SOURCE TEXT>
Class StringDimensionIndexer

    • Constructor Detail

      • StringDimensionIndexer

        public StringDimensionIndexer​(DimensionSchema.MultiValueHandling multiValueHandling,
                                      boolean hasBitmapIndexes,
                                      boolean hasSpatialIndexes,
                                      boolean useMaxMemoryEstimates)
    • Method Detail

      • processRowValsToUnsortedEncodedKeyComponent

        public EncodedKeyComponent<int[]> processRowValsToUnsortedEncodedKeyComponent​(@Nullable
                                                                                      Object dimValues,
                                                                                      boolean reportParseExceptions)
        Description copied from interface: DimensionIndexer
        Encodes the given row value(s) of the dimension to be used within a row key. It also updates the internal state of the DimensionIndexer, e.g. the dimLookup.

        For example, the dictionary-encoded String-type column will return an int[] containing dictionary IDs.

        Parameters:
        dimValues - Value(s) of the dimension in a row. This can either be a single value or a list of values (for multi-valued dimensions)
        reportParseExceptions - true if parse exceptions should be reported, false otherwise
        Returns:
        Encoded dimension value(s) to be used as a component for the row key. Contains an object of the DimensionIndexer and the effective size of the key component in bytes.
      • compareUnsortedEncodedKeyComponents

        public int compareUnsortedEncodedKeyComponents​(int[] lhs,
                                                       int[] rhs)
        Description copied from interface: DimensionIndexer
        Compares the row values for this DimensionIndexer's dimension from a Row key. The dimension value arrays within a Row key always use the "unsorted" ordering for encoded values. The row values are passed to this function as an Object, the implementer should cast them to the type appropriate for this dimension. For example, a dictionary encoded String implementation would cast the Objects as int[] arrays. When comparing, if the two arrays have different lengths, the shorter array should be ordered first. Otherwise, the implementer of this function should iterate through the unsorted encoded values, converting them to their actual type (e.g., performing a dictionary lookup for a dict-encoded String dimension), and comparing the actual values until a difference is found. Refer to StringDimensionIndexer.compareUnsortedEncodedKeyComponents() for a reference implementation. The comparison rules used by this method should match the rules used by DimensionHandler.getEncodedValueSelectorComparator(), otherwise incorrect ordering/merging of rows can occur during ingestion, causing issues such as imperfect rollup.

WHAT IS BEING ASKED> According to the StringDimensionIndexer documentation, which array should be ordered first when two arrays being compared have different lengths?

RAW DATA>
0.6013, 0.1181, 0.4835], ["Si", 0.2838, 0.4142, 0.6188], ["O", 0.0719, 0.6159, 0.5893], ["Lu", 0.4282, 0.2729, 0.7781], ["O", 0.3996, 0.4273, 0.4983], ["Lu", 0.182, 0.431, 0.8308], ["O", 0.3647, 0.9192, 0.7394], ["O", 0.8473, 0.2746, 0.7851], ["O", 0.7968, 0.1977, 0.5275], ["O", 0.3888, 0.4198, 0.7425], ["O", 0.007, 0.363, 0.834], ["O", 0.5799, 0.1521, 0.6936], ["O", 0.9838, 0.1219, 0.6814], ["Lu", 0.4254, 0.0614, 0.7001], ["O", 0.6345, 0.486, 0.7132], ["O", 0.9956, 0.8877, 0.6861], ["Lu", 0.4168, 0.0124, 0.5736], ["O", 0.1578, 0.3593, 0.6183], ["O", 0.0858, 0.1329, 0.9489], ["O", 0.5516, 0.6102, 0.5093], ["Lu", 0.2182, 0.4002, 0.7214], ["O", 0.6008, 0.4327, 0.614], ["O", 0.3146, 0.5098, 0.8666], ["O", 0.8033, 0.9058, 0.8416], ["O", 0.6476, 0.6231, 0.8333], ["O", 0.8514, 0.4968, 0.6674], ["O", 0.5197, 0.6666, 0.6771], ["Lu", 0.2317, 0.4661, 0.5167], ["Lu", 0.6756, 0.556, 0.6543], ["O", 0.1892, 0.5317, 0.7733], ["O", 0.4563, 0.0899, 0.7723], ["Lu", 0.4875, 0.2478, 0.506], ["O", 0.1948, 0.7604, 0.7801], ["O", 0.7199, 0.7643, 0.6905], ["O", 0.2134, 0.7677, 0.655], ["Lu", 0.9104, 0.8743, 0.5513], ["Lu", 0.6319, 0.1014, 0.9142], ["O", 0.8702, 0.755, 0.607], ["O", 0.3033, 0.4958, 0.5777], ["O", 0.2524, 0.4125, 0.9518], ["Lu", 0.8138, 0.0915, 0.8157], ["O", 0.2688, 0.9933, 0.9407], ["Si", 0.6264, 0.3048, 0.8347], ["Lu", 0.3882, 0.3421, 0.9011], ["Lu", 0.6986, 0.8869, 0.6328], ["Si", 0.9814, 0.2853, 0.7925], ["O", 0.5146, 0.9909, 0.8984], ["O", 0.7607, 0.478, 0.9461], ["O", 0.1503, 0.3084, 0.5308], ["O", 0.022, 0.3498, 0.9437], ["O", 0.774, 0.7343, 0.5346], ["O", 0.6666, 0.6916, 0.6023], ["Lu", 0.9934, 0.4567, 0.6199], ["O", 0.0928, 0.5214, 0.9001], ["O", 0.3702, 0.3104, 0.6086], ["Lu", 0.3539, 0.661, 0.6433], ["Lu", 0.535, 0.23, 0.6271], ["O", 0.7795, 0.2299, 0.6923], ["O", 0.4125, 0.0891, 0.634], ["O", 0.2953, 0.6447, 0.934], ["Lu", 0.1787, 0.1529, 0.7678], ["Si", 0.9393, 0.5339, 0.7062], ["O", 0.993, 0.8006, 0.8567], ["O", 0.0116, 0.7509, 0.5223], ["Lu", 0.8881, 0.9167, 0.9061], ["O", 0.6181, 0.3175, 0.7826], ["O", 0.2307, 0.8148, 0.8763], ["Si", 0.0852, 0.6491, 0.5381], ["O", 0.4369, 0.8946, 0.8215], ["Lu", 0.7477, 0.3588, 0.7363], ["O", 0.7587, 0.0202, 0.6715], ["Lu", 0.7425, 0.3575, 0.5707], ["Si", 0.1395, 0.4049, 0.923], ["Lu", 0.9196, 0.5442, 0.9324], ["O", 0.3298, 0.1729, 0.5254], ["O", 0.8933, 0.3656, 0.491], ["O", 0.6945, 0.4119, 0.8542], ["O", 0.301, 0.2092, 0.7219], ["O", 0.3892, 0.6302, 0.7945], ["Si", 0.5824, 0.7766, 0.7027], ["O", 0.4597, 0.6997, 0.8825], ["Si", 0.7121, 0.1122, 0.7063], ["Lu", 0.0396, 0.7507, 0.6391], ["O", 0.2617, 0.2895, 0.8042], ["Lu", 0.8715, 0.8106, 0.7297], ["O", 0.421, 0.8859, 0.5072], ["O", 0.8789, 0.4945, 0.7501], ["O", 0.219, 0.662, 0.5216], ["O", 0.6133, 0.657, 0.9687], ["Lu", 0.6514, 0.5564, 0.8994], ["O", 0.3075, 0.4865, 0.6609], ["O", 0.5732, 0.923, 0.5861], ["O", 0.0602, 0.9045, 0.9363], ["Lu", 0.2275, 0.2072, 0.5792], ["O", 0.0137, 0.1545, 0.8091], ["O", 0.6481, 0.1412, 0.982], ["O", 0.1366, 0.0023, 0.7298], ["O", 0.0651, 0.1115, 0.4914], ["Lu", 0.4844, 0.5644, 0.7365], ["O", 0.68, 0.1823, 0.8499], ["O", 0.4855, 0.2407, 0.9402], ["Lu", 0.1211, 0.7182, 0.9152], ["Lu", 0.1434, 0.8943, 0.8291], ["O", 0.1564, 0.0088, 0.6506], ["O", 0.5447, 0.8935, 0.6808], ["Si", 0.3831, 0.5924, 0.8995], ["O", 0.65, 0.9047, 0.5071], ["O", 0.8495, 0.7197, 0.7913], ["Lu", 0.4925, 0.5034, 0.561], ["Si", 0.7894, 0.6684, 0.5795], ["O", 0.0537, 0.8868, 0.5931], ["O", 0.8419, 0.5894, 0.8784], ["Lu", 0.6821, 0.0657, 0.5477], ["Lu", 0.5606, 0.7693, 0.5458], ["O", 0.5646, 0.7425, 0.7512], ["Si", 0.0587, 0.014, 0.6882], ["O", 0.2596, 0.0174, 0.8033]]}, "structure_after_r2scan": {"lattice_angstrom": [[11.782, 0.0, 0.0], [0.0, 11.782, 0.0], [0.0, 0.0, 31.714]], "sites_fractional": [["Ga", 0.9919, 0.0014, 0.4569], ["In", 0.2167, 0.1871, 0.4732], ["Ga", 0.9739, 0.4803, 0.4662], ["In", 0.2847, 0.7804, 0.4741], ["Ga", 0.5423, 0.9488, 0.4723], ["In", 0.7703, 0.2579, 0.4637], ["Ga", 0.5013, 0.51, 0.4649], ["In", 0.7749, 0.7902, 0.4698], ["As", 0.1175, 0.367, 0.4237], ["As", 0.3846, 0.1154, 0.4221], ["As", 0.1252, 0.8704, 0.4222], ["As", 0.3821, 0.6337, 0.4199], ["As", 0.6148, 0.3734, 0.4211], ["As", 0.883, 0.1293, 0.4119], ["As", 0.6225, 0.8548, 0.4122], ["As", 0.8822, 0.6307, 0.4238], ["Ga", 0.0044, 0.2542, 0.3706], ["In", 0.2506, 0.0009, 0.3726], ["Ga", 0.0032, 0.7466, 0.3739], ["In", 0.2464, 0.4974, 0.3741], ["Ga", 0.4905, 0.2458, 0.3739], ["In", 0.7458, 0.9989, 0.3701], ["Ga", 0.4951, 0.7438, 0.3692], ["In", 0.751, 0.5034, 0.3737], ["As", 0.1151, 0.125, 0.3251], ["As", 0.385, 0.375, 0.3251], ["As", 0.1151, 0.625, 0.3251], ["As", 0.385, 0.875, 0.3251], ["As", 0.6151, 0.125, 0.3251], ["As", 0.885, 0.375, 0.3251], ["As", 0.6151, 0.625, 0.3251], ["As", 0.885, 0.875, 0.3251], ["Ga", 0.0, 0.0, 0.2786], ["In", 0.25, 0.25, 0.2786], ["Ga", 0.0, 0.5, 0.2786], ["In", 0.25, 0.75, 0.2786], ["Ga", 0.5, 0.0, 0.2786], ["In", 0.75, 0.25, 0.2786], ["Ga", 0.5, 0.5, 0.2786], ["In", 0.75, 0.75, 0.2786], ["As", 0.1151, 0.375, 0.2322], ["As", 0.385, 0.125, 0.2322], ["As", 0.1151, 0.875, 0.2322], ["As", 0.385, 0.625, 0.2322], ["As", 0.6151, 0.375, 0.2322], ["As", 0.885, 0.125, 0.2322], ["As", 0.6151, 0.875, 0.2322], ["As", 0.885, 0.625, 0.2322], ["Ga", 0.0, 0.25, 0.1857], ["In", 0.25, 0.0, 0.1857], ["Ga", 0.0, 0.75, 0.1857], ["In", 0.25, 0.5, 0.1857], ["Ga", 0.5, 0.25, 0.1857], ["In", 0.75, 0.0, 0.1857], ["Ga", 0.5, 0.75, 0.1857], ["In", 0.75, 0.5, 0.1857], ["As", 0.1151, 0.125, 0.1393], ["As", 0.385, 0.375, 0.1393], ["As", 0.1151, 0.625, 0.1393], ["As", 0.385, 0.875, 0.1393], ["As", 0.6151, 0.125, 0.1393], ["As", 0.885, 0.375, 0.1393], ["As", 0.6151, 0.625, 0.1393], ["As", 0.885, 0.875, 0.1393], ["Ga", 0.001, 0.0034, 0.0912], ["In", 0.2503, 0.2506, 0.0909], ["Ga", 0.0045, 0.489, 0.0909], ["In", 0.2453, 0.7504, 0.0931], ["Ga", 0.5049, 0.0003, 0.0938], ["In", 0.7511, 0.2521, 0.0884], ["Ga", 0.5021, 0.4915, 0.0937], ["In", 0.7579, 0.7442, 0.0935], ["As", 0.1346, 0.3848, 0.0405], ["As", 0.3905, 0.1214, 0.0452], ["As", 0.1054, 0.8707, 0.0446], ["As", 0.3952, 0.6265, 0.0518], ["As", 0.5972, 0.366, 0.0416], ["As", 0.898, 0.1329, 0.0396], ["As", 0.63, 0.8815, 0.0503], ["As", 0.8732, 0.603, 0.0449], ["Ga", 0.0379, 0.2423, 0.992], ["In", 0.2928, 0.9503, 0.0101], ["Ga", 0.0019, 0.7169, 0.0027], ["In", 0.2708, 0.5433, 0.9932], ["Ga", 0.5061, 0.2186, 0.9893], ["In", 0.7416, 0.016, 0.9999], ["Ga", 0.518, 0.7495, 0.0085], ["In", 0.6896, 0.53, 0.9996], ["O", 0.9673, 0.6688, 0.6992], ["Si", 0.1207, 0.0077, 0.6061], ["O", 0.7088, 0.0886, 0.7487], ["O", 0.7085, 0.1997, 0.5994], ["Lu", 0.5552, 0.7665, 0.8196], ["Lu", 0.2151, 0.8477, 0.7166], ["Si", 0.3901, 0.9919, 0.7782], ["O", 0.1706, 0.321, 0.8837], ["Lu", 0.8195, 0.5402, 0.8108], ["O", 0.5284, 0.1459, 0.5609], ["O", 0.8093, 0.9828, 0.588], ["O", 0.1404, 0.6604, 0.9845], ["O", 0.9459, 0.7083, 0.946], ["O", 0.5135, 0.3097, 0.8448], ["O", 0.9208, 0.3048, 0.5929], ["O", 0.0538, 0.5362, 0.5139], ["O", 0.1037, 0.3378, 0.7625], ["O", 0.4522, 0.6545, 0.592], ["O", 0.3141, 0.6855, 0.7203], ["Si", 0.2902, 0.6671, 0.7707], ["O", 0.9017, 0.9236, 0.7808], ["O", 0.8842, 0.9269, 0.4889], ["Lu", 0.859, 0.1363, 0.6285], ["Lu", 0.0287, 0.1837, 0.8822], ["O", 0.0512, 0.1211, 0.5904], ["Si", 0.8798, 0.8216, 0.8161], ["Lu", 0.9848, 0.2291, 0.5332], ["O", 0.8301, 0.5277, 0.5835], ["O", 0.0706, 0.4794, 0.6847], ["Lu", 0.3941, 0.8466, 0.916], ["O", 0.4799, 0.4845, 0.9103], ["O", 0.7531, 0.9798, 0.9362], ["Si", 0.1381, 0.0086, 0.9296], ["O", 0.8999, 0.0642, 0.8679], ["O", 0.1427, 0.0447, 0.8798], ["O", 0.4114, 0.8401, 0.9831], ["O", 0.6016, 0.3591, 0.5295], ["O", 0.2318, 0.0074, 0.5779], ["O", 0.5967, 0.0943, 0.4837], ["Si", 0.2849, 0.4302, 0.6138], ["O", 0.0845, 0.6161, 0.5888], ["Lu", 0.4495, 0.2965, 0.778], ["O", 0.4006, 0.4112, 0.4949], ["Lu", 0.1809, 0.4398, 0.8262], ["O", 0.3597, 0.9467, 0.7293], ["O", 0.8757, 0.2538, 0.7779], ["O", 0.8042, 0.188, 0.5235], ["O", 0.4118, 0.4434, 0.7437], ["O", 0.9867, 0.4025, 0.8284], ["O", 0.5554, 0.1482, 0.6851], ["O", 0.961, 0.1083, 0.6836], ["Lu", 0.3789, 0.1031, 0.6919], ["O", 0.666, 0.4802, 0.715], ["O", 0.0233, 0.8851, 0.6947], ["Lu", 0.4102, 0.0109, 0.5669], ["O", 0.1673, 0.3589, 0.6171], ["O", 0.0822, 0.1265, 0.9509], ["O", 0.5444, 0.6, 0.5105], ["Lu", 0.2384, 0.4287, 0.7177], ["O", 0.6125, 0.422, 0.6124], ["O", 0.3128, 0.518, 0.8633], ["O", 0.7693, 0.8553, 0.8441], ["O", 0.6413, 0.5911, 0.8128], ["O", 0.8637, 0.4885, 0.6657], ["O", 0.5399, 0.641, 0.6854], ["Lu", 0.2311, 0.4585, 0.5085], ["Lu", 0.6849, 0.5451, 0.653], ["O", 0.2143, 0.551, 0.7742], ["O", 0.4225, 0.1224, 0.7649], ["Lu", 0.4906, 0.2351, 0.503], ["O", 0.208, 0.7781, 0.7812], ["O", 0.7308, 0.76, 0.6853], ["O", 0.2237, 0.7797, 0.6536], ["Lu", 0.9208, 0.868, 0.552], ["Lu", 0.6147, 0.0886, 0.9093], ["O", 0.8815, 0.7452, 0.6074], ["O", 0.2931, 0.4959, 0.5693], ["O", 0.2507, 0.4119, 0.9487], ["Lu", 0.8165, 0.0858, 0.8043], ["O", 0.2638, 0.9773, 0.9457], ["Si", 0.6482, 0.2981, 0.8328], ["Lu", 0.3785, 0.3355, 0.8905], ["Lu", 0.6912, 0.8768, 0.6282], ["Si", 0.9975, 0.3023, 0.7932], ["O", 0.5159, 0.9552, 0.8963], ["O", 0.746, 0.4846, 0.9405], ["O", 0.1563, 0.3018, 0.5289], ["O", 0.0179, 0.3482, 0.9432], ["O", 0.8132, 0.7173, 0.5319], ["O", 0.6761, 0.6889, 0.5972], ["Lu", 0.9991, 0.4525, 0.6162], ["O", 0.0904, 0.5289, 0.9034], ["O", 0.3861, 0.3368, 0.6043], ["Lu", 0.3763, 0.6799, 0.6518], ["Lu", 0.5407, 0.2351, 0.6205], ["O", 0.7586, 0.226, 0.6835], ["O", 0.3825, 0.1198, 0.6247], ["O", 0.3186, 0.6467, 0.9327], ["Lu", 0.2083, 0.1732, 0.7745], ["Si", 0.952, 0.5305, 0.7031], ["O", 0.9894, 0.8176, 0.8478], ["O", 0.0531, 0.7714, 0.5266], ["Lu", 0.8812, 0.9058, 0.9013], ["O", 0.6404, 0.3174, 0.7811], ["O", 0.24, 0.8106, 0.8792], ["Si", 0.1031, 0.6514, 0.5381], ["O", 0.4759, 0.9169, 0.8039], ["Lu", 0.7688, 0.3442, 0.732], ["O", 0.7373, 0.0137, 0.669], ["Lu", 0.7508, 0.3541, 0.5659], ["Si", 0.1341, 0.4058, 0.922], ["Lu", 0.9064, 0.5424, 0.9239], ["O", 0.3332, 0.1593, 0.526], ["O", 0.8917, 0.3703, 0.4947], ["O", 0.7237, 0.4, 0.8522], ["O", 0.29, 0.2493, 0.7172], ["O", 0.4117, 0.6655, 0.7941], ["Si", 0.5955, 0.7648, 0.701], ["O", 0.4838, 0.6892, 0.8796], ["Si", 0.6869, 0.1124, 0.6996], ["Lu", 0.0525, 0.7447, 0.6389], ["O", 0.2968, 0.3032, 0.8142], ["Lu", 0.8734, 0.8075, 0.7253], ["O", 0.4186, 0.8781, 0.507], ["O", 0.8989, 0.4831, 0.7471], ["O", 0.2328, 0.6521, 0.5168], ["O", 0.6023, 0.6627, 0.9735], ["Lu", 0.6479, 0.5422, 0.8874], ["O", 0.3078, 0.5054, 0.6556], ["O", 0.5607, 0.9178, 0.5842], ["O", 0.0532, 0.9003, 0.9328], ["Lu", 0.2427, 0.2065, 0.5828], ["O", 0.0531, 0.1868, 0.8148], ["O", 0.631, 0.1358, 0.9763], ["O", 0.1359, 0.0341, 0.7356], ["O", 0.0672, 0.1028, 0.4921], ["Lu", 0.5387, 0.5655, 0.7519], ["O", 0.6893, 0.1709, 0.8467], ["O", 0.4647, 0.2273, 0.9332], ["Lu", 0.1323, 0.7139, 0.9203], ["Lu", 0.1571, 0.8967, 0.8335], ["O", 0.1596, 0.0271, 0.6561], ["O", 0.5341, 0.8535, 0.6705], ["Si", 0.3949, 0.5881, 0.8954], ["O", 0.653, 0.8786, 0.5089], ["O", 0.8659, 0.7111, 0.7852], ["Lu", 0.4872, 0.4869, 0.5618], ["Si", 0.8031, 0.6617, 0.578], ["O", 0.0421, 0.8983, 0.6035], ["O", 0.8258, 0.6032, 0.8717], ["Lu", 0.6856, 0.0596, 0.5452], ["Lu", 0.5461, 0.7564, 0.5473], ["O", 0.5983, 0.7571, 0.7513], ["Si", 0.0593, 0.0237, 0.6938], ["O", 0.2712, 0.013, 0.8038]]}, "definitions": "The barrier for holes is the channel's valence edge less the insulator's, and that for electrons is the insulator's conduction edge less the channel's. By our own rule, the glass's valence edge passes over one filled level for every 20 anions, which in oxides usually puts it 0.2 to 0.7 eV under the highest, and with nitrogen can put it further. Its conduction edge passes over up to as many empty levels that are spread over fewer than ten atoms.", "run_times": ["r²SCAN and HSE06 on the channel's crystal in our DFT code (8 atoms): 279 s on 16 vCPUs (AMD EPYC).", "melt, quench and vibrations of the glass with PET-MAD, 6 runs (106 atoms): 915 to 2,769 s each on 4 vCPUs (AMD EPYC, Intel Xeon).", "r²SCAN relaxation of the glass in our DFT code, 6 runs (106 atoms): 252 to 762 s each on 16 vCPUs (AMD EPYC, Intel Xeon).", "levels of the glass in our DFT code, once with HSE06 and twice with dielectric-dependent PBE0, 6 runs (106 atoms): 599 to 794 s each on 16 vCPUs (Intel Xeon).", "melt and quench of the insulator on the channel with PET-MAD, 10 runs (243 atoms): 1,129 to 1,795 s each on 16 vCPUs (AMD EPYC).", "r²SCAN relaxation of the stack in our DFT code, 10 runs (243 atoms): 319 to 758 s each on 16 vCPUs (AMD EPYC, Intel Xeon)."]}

THE ANSWER> The shorter array.